● Exercise requirements
Every line below between the line holding "At the PBEsol level, tetragonal" and the line holding "At the PBEsol level, monoclinic", inclusive, should be repeated exactly, and all other lines omitted.

+ + + + + + +

Simulation summary

WC predicts that AgPt (space group P4/mmm) has a volume of 16 Å³/atom. Stillinger-Weber (force field) gives Hg4ZnSe4Te (space group Imm2) (-1% biaxial strain in the (001) plane) a volume of 28 Å³/atom. r²SCAN gives rhombohedral Bi1 Lu1 O2 (space group R-3m) a volume of 18 Å³/atom. r²SCAN predicts that rhombohedral Lu6MoO12 (-3% uniaxial strain along [0001]) has a volume of 13 Å³/atom. As measured, SiS2 (I-42d) has a volume of 21.34 Å³/atom (diffraction). SOGGA gives monoclinic SiS2 (silicon disulfide) (space group C2/m) a volume of 17 Å³/atom. rev-vdW-DF2 predicts that monoclinic Sb1 Se4 Te1 (space group C2/m) has a volume of 27 Å³/atom. PET-MAD-S 1.6 (machine-learned potential) gives Ti2Si2MoC5 (space group P3m1) (P3m1 order with 25% unlike pairs) a volume of 12 Å³/atom. rigid-ion Morse (force field) predicts that rhombohedral Al1 O6 Sc1 Zn3 (space group R3m) (-2.25% biaxial strain in the (11-20) plane) has a volume of 11 Å³/atom. Experimentally, unstrained Au5Sn (R32) has a volume of 17.88 Å³/atom (diffraction). PBEsol gives ζ′-Au5Sn (-1.5% biaxial strain in the (0001) plane) a volume of 18 Å³/atom. HSE06 predicts that hexagonal Ba3 O3 S4 Ta2 (space group P6_3) has a volume of 23 Å³/atom. optPBE-vdW gives hexagonal Fe2 La1 Si1 (space group P6_3/mmc) a volume of 19 Å³/atom. PET-MAD-S 1.6 (machine-learned potential) predicts that Sr3Li4Si2 (space group C2/m) (remark: doubtful: it relaxed to a cell whose proportions differ from the given one's by over 8%) has a volume of 26 Å³/atom. As measured, PdGe (Pnma) at ambient pressure has a volume of 15.75 Å³/atom (diffraction). optPBE-vdW predicts that orthorhombic palladium monogermanide (at 7.5 GPa) has a volume of 16 Å³/atom. PET-OMat-S (machine-learned potential) gives Mn5Fe2Co3 (space group P4/mmm) a volume of 11 Å³/atom. PET-OMAD-S (machine-learned potential) predicts that trigonal Be3 Hg3 Se1 Te5 (space group P3m1) has a volume of 27 Å³/atom. PBEsol gives trigonal Cu2 P2 U1 (space group P-3m1) a volume of 16 Å³/atom. WC predicts that tetragonal Al4 Co1 Rh2 (space group P4/mmm) has a volume of 14 Å³/atom. PBEsol gives rhombohedral In1 N7 Sc4 Y2 (space group R-3m) (at 4.5 GPa) a volume of 12 Å³/atom. As measured, unstrained In2W3O12 (Pbcn) has a volume of 18.38 Å³/atom (diffraction). PBEsol gives orthorhombic In2W3O12 (indium tungstate) (space group Pbcn) (+1.5% biaxial strain in the (001) plane) a volume of 19 Å³/atom. WC gives orthorhombic ordered Hf0.5Zr0.5O2 (space group Cmmm) a volume of 13 Å³/atom. In the lab, C4 O2 S4 (P21/c) at ambient pressure shows a volume of 17.27 Å³/atom (293 K, diffraction). rVV10 predicts that monoclinic C4 O2 S4 (space group P2_1/c) (at 0.5 GPa) has a volume of 16 Å³/atom. PBEsol predicts that hexagonal C4 Ga4 Si1 (space group P6_3mc) (+1.5% biaxial strain in the (0001) plane) has a volume of 12 Å³/atom. PET-OMat-S (machine-learned potential) predicts that Cu3SbTe4 (space group I-42m) (+3% biaxial strain in the (001) plane) has a volume of 29 Å³/atom. Measurements on LuTe (Fm-3m) find a volume of 26.48 Å³/atom (diffraction). MACE-MPA-0 (machine-learned potential) predicts that LuTe (space group P-6m2) has a volume of 28 Å³/atom. r²SCAN predicts that cubic Cd2 Sc1 Zn1 (space group Fm-3m) has a volume of 19 Å³/atom. PBEsol gives rhombohedral Cu2 Ru1 Sc4 Zn1 (space group R-3m) a volume of 17 Å³/atom. PBEsol predicts that triclinic Ag1 Au3 O4 (space group P-1) (P-1 order with 46% unlike pairs) has a volume of 16 Å³/atom. r²SCAN gives Sc2TiO5 (space group Cmcm) (+2.4% biaxial strain in the (001) plane) a volume of 13 Å³/atom. PET-OMat-S (machine-learned potential) predicts that monoclinic Fe2 Ir1 (space group C2/m) has a volume of 13 Å³/atom. r²SCAN predicts that orthorhombic C2 Hf1 N5 Nb6 (space group Imm2) (at 4 GPa) has a volume of 11 Å³/atom. PET-OMat-S+D3(BJ) (machine-learned potential) gives rhombohedral Cd1 F6 Hf1 (space group R-3) (at 6 GPa) a volume of 13 Å³/atom. PET-OMAD-S (machine-learned potential) gives orthorhombic Ga4 Ti3 (space group Immm) (+2% uniaxial strain along [100]) a volume of 16 Å³/atom.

First-principles data

According to GGA-PBE, Ti2CoCu (P4/mmm, #123) (+2% biaxial (100) strain at constant perpendicular cell length) has a net magnetization of 0.10 Bohr magnetons per atom. At the PBE0@PBE level, In2Hf2O7 (C2/m, #12) (under an applied pressure of 5 GPa) shows a calculated direct band gap of 4.904 eV. According to PET-OMAD-S (machine-learned potential), Cs2PbBrI5 (I4mm, #107) has an elastic stiffness coefficient c11 of 12.88 GPa, an elastic stiffness coefficient c12 of 14.43 GPa, an elastic stiffness coefficient c13 of 8.25 GPa, an elastic stiffness coefficient c33 of 13.79 GPa and an elastic stiffness coefficient c44 of 5.43 GPa. At the GGA-PBEsol level, rock-salt AgCl (Fm-3m) (+3% shear strain between [001] and [110]) shows a calculated direct band gap of 3.017 eV. In experiments on unstrained AgCl (Fm-3m), the smallest direct gap is 5.1 eV (roughly, at an unstated temperature, from the absorption edge). According to GGA-PBE, NbPtS4 (P2/m) (remark: doubtful: it includes the strain energy of another functional's geometry) has a heat of formation of -0.62 eV per atom. According to GGA-PBE, half-Heusler MgAuSn has a mean atomic volume of 23.0 Å³ per atom. Measurements on MgAuSn (F-43m) find a volume of 21.95 Å³/atom (diffraction). At the GGA-PBEsol level, CrVO4-type PVO4 (Cmcm) (no spin) shows a calculated bandgap energy of 0.00 eV. At the PET-OMat-S (machine-learned potential) level, ordered Sn0.125Ge0.125Si0.75 (P-42m, #111) (+2.25% [110] uniaxial strain) (remark: without LO-TO splitting) shows a highest optical phonon frequency at Γ of 460 1/cm. According to SevenNet-0 (machine-learned potential), KFe2As2 (I4/mmm, #139) (+0.5% [100] uniaxial strain) has a mean atomic volume of 20.0 Å³ per atom. According to GGA-PBEsol, MoPt2Si3 (Pmc21, #26) (-1.5% [001] uniaxial strain) has an a-axis length of 3.507 Å, a b of 9.156 Å, a c-axis lattice parameter of 5.381 Å, a volumetric mass density of 10.96 g/cm³, a nearest-neighbor distance averaged over all atoms of 2.428 Å and a shortest Mo nearest-neighbour distance of 2.516 Å. Measurements on MoPt2Si3 (Pmc21) find a = 3.484, b = 9.151, c = 5.482 Å (293 K, diffraction, on the paper's own axes). At the GGA-PBEsol level, SrNi2As2 (I4/mmm, #139) shows a D(E) averaged from about 0.2 eV below to about 0.2 eV above EF of 0.618 states/eV per atom. At the GGA-PBEsol level, La2PbHfO6 (R-3, #148) (under an applied pressure of 3 GPa) shows a CBM effective mass of 1.45 m_e. According to GGA-PBEsol, TaNbO5 (I4mm, #107) has a heat of formation of -2.66 eV per atom. At the PBE+D3(BJ) level, Mo2SSe3 (P-3m1) (P-3m1 order with 5% unlike pairs) shows a heat of formation of -0.76 eV per atom. At the rev-vdW-DF2 level, B6N5P (R32) shows a heat of formation of -0.87 eV per atom. At the GGA-PBE level, ordered Cd0.25Zn0.75Te (P3m1, #156) shows an a-axis length of 4.432 Å, a c-axis lattice parameter of 14.65 Å, a volumetric mass density of 5.456 g/cm³ and a nearest-neighbor distance averaged over all atoms of 2.699 Å. According to r2SCAN+D3(BJ), Sc3B5N8 (P3m1, #156) (fixed Al3B5N8 cell) has a nearest-neighbor distance averaged over all atoms of 1.739 Å and an average distance from the Sc site to the atoms in its nearest-neighbour shell of 2.092 Å. At the GGA-PBE level, an ultrathin sheet of bismuth triiodide (BiI3) shows a CBM effective mass of 0.52 m_e. At the GGA-PBEsol level, BaCaTi2O6 (Fm-3m, #225) shows an a-axis length of 7.839 Å, a volumetric mass density of 5.089 g/cm³ and a nearest-neighbor distance averaged over all atoms of 2.122 Å. According to r²SCAN, an ultrathin sheet of TiSTe (uniaxial strain εxx = +2%, x ∥ shortest lattice vector) (remark: doubtful) has a D(E) averaged from about 0.2 eV below to about 0.2 eV above EF of 0.250 states/eV per atom. According to r2SCAN+rVV10, ordered W0.75Mo0.25Te2 (P-6m2, #187) has a mean atomic volume of 25.7 Å³ per atom. At the PET-OMat-S (machine-learned potential) level, Sn5Si6 (C2/c, #15) (under an applied pressure of 8 GPa) shows a mean atomic volume of 20.0 Å³ per atom. According to r²SCAN, ordered Ga0.5Al0.5As (P3m1, #156) has a volumetric mass density of 4.486 g/cm³, a nearest-neighbor distance averaged over all atoms of 2.455 Å, an a-axis length of 4.012 Å, a c-axis lattice parameter of 19.64 Å and a mean distance d_avg of the 4 nearest atoms from the As site of 2.456 Å. According to r²SCAN, Zn2GeSiN4 (P21, #4) has a calculated bandgap energy of 3.31 eV. According to GGA-PBEsol, PtNi3Si4 (Cmmm, #65) has a volumetric mass density of 8.488 g/cm³, a nearest-neighbor distance averaged over all atoms of 2.454 Å, an a-axis length of 5.444 Å, a b of 10.79 Å, a c-axis lattice parameter of 3.222 Å and a mean distance d_avg of the 14 nearest atoms from the Si site of 2.666 Å. According to SevenNet-l3i5 (machine-learned potential), an ultrathin sheet of NbSnSe2Te2 (in-plane strain: +2.4%, biaxial) has an E_strain of 6.519 meV atom⁻¹ and an avg. in-plane σ2D (tension > 0) of 0.915 N/m. According to GGA-PBE, W2Ta (I4/mmm, #139) has a calculated bandgap energy of 0.00 eV. According to PBE0@PBE, α-quartz silica has a calculated bandgap energy of 8.29 eV. When it is measured, the band gap is 9.0 eV (quartz, approximate). At the GGA-PBE level, Ta3WC4 (P2/m, #10) shows a D(E) averaged from about 0.4 eV below to about 0.4 eV above EF of 0.336 states/eV per atom and an energy difference ΔE with respect to the C2/c ordered configuration of 1.536 meV atom⁻¹. At the HSE06 level, CrNbN2 (Fd-3m, #227) shows a net magnetization of 0.66 Bohr magnetons per atom. According to GFN1-xTB (tight binding), ordered Sn0.1Si0.9 (R3m, #160) has a mean atomic volume of 22.8 Å³ per atom. According to GGA-PBEsol, Ge2Si (P3m1, #156) (+2% [11-20] uniaxial strain) has a mean atomic volume of 22.2 Å³ per atom.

Computed values

According to HSE03, a sheet of InS has a calculated smallest direct gap of 2.699 eV.
According to LDA, a 2D sheet of CdF<sub>2</sub> (2L, θ = 180°, F atop Cd) (remark: doubtful) has an electron affinity of 5.83 eV.
At the PET-OMat-S (machine-learned potential) level, tetragonal Ta<sub>2</sub>Nb<sub>2</sub>CN<sub>2</sub> (space group I-4m2, tetragonal) ((1+1) SL) shows an elastic constant C44 of 151.6 GPa and a highest zone-centre vibration of the computed cell of 650.7 cm⁻¹.
At the PBE+D3(BJ) level, In2Ga2P2BiSb (space group P3m1) (1 + 1 superlattice) shows a density of states within about 0.4 eV of the Fermi level of 0.241 states/eV per atom.
At the PET-MAD-S 1.6 (machine-learned potential) level, PdPtSi2 (space group Pmn21) (2 + 2 superlattice) shows an energy of formation of -0.61 eV/atom.
At the PBE level, orthorhombic RbKNb<sub>2</sub>O<sub>6</sub> (space group Pma2, orthorhombic) ((2+2) SL) shows a volume of 16.3 Å³/atom.
According to MACE-MPA-0 (machine-learned potential), trigonal GdScO<sub>3</sub> (space group P3m1, trigonal) ((1+1) SL) has a highest zone-centre vibration of the computed cell of 532.3 cm⁻¹.
According to PET-OMat-S (machine-learned potential), monoclinic In<sub>2</sub>GaAlAs<sub>2</sub>P<sub>2</sub> (space group Cm, monoclinic) ((4+4) SL) has a volume of 25.0 Å³/atom.
At the HSE06@PBE level, trigonal GaBPSb (space group P3m1, trigonal) shows a calculated band gap of 1.25 eV.
At the PBE level, rhombohedral NbSSe (space group R3m, rhombohedral) shows a density of states within about 0.4 eV of the Fermi level of 0.692 states/eV per atom.
According to r²SCAN, TaNbW2C2N2 (space group Pm) (2 + 2 superlattice) has a density of 13.50 g/cm³, a mean distance to the nearest neighbour of 2.209 Å, a lattice constant a of 5.872 Å, a lattice constant b of 2.859 Å, a lattice constant c of 10.16 Å and a β of the conventional cell of 90.00 °.
According to PBE, orthorhombic HfTiTa<sub>2</sub>N<sub>4</sub> (space group Pmm2, orthorhombic) ((2+2) SL) has a volume of 10.7 Å³/atom.
At the PBE level, monoclinic RuPtNi<sub>2</sub>Si<sub>4</sub> (space group Pm, monoclinic) ((2+2) SL) shows a calculated band gap of 0.00 eV.
According to LDA, cubic ordered Si<sub>0.5</sub>Ge<sub>0.5</sub>O<sub>2</sub> (space group F-43m, cubic) (remark: doubtful) has a hole mass (harmonic mean over directions) of 1.886 m_e.
At the PBEsol level, In3GaAs2P2 (space group Pm) (2 + 2 superlattice) shows a mean distance from P to its 4 nearest neighbours of 2.510 Å and a mean distance from As to its 4 nearest neighbours of 2.583 Å.
At the optB86b-vdW level, a sheet of HfSTe (remark: doubtful: it includes the strain energy of another functional's geometry) shows an energy of formation of -1.18 eV/atom.
As measured, CoPt (P4/mmm) has a volume of 13.34 Å³/atom (diffraction). According to PBE, CoPt (space group P4/nmm) (2 + 2 superlattice) has a volume of 13.5 Å³/atom.
Experimentally, In0.5Al0.5P (zincblende random alloy, F-43m) has a smallest direct gap of 2.6 eV (film, low-temperature optical absorption). At the PBEsol level, CuPt-type In<sub>0.5</sub>Al<sub>0.5</sub>P shows a calculated band gap of 1.27 eV.
At the PBE level, tetragonal CoRh (space group P4/nmm, tetragonal) ((4+4) SL) shows a density of 10.68 g/cm³, a mean distance to the nearest neighbour of 2.547 Å, a lattice constant a of 2.665 Å, a lattice constant c of 14.17 Å, a mean distance from Co to its 12 nearest neighbours of 2.552 Å and a mean distance from Rh to its 12 nearest neighbours of 2.676 Å.
According to LDA, a 2D sheet of Al<sub>2</sub>PbGeI<sub>2</sub> (bilayer, parallel stacking, I over I) has a calculated band gap of 0.00 eV.
At the PBEsol level, hexagonal NiMn (space group P-6m2, hexagonal) (remark: doubtful) shows an energy of formation of 0.04 eV/atom.
At the r²SCAN level, CoPdNi2Ge2Si2 (space group Pmm2) (1 + 1 superlattice) shows a density of states within about 0.4 eV of the Fermi level of 0.229 states/eV per atom.
According to r²SCAN, zinc-blende GaSb (space group F-43m) has a volume of 28.8 Å³/atom.
At the HSE06@PBE level, HgPbMg2Se4 (space group P3m1) (2 + 2 superlattice) shows a calculated band gap of 1.22 eV.
According to HSE06, a 2D sheet of ordered GaSe<sub>0.5</sub>S<sub>0.5</sub> (remark: doubtful) has an electron affinity of 3.57 eV.
According to RPBE, a 2D sheet of PtSSe (2L, θ = 180°, S atop Pt) (remark: doubtful) has an ionization energy of 4.73 eV.
According to SevenNet-l3i5 (machine-learned potential), monoclinic Zn<sub>4</sub>Se<sub>2</sub>TeS (space group Pm, monoclinic) ((1+1) SL) has a volume of 24.3 Å³/atom.
At the MACE-MPA-0 (machine-learned potential) level, monoclinic ordered Si<sub>0.375</sub>Ge<sub>0.375</sub>Sn<sub>0.25</sub> (space group Pm, monoclinic) ((1+1) SL) shows a volume of 25.0 Å³/atom.
At the PBEsol level, tetragonal Hf<sub>2</sub>Ti<sub>2</sub>CN (space group I-4m2, tetragonal) ((1+1) SL) shows an energy of formation of -1.02 eV/atom.
According to LDA (VWN), trigonal Mg<sub>3</sub>O<sub>2</sub>S (space group P-3m1, trigonal) (remark: doubtful) has a hole mass (harmonic mean over directions) of 0.478 m_e.
At the LDA level, tetragonal Mn<sub>6</sub>Zn<sub>2</sub>CN (space group P4/mmm, tetragonal) shows a density of states within about 0.4 eV of the Fermi level of 1.078 states/eV per atom, a spin polarisation near the Fermi level of -13.57 % and a largest spin moment on one atom of 1.442 μB.
At the PBEsol level, monoclinic Cd<sub>2</sub>MgZnAs<sub>2</sub>I<sub>2</sub> (space group Pm, monoclinic) ((2+2) SL) shows a volume of 31.3 Å³/atom.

Q: What does transition-state theory on HSE06-D3(BJ)//r2SCAN+rVV10 give for the reaction SiH3CH3(g) → SiH2CH3* + H* (dissociative adsorption; SiH2CH3 goes to the Si atom and H to the Ge atom) at the two atoms of one dimer (bare Si and bare Ge) on clean Si0.5Ge0.5(001)-(2×1), coherently strained to the Si lattice constant (−2.0%) (2.36 nm² cell) (remark: r2SCAN+rVV10 missed its lab check on barriers; one random arrangement of the alloy)?
A: The log10 of the rate in s⁻¹ per unoccupied site for gas-phase reactant at 1 Torr crossing the barrier at 400 °C is 1.9, the log10 of the rate in s⁻¹ per unoccupied site for gas-phase reactant at 1 Torr crossing the barrier at 600 °C is 2.0, the log10 of the rate in s⁻¹ per unoccupied site for gas-phase reactant at 1 Torr crossing the barrier at 800 °C is 2.1, the log10 of the rate in s⁻¹ per unoccupied site for gas-phase reactant at 1 Torr crossing the barrier at 1000 °C is 2.1, the log10 of the rate constant in s⁻¹ from the adsorbed state at 400 °C is 8.0 and the log10 of the rate constant in s⁻¹ from the adsorbed state at 600 °C is 8.9.

Q: What does transition-state theory on HSE06-D3(BJ)//r2SCAN+rVV10 with a ωB97M-V cluster correction give for the etch step (*Si)GeBr3 + HF(g) → *SiH + GeBr3F(g) (HF breaking the last Ge-Si back bond) on Si(111), with one H on each top Si atom (1.15 nm² cell) (remark: r2SCAN+rVV10 missed its lab check on barriers; a lower path may exist)?
A: The base-10 logarithm of the forward rate per unoccupied site in s⁻¹, from the gas at 1 Torr, 25 °C is -36.9, the base-10 logarithm of the forward rate per unoccupied site in s⁻¹, from the gas at 1 Torr, 250 °C is -19.8, the base-10 logarithm of the forward rate per unoccupied site in s⁻¹, from the gas at 1 Torr, 600 °C is -10.7, the log10 of the rate constant (s⁻¹) from the adsorbed state at 25 °C is -31.0 and the log10 of the rate constant (s⁻¹) from the adsorbed state at 250 °C is -12.8.

Task: estimate the transition-state theory on RPBE//r2SCAN+rVV10 result for the ligand transfer O* + NbCl5 → O-NbCl4* + Cl*, which hands Cl to a top Si atom (originally bonded to 4 O) on amorphous SiO2 with 1.4 free OH per nm² (1.45 nm² cell) (remark: not checked against measurements; a higher saddle may lie on the way; a lower path may exist; one patch of a glass that a learned potential made; the site is in a strained three-membered ring; the surface is metastable, as it has a lower form).
Answer: base-10 logarithm of the forward rate per unoccupied site in s⁻¹, from the gas at 1 Torr, 150 °C -18.7, base-10 logarithm of the forward rate per unoccupied site in s⁻¹, from the gas at 1 Torr, 250 °C -15.1 and base-10 logarithm of the forward rate per unoccupied site in s⁻¹, from the gas at 1 Torr, 350 °C -12.7

Q: What does transition-state theory on ωB97M-V//r2SCAN+rVV10 with a CCSD(T) cluster correction give for the reaction O-H* + BCl3 → O-BCl2* + HCl (first ligand exchange) on Ge(100)-(2×1), with one OH and one H on each dimer, and every OH on the same side of the row (1.28 nm² cell) (remark: r2SCAN+rVV10 missed its lab check on barriers)?
A: The log10 of the rate in s⁻¹ per unoccupied site for gas-phase reactant at 1 Torr crossing the barrier at 400 °C is 4.0, the log10 of the rate constant in s⁻¹ from the adsorbed state at 100 °C is -0.7, the log10 of the rate constant in s⁻¹ from the adsorbed state at 200 °C is 2.3, the log10 of the rate constant in s⁻¹ from the adsorbed state at 300 °C is 4.3 and the log10 of the rate constant in s⁻¹ from the adsorbed state at 400 °C is 5.7.

Q: What does transition-state theory on HSE06-D3(BJ)//r2SCAN+rVV10 with a ωB97M-V cluster correction give for the reaction N-H* + SiH2I2 → N-SiHI2* + H2 (first ligand exchange) on β-phase Si3N4(0001) at coverages of 6.0 NH2 nm⁻² and 6.0 NH nm⁻² (1.50 nm² cell) (remark: r2SCAN+rVV10 missed its lab check on barriers)?
A: The log10 of the gas-surface reaction rate per available site (s⁻¹) at a reactant partial pressure of 1 Torr and 100 °C is -10.7, the log10 of the gas-surface reaction rate per available site (s⁻¹) at a reactant partial pressure of 1 Torr and 200 °C is -8.5, the log10 of the gas-surface reaction rate per available site (s⁻¹) at a reactant partial pressure of 1 Torr and 300 °C is -7.0, the log10 of the gas-surface reaction rate per available site (s⁻¹) at a reactant partial pressure of 1 Torr and 400 °C is -5.9, the log10 of the rate constant (s⁻¹) for reaction from the adsorbed state at 100 °C is -7.1 and the log10 of the rate constant (s⁻¹) for reaction from the adsorbed state at 200 °C is -2.9.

+ + + + + + +

● Finished task
At the PBEsol level, tetragonal Hf<sub>2</sub>Ti<sub>2</sub>CN (space group I-4m2, tetragonal) ((1+1) SL) shows an energy of formation of -1.02 eV/atom.
According to LDA (VWN), trigonal Mg<sub>3</sub>O<sub>2</sub>S (space group P-3m1, trigonal) (remark: doubtful) has a hole mass (harmonic mean over directions) of 0.478 m_e.
At the LDA level, tetragonal Mn<sub>6</sub>Zn<sub>2</sub>CN (space group P4/mmm, tetragonal) shows a density of states within about 0.4 eV of the Fermi level of 1.078 states/eV per atom, a spin polarisation near the Fermi level of -13.57 % and a largest spin moment on one atom of 1.442 μB.
At the PBEsol level, monoclinic Cd<sub>2</sub>MgZnAs<sub>2</sub>I<sub>2</sub> (space group Pm, monoclinic) ((2+2) SL) shows a volume of 31.3 Å³/atom.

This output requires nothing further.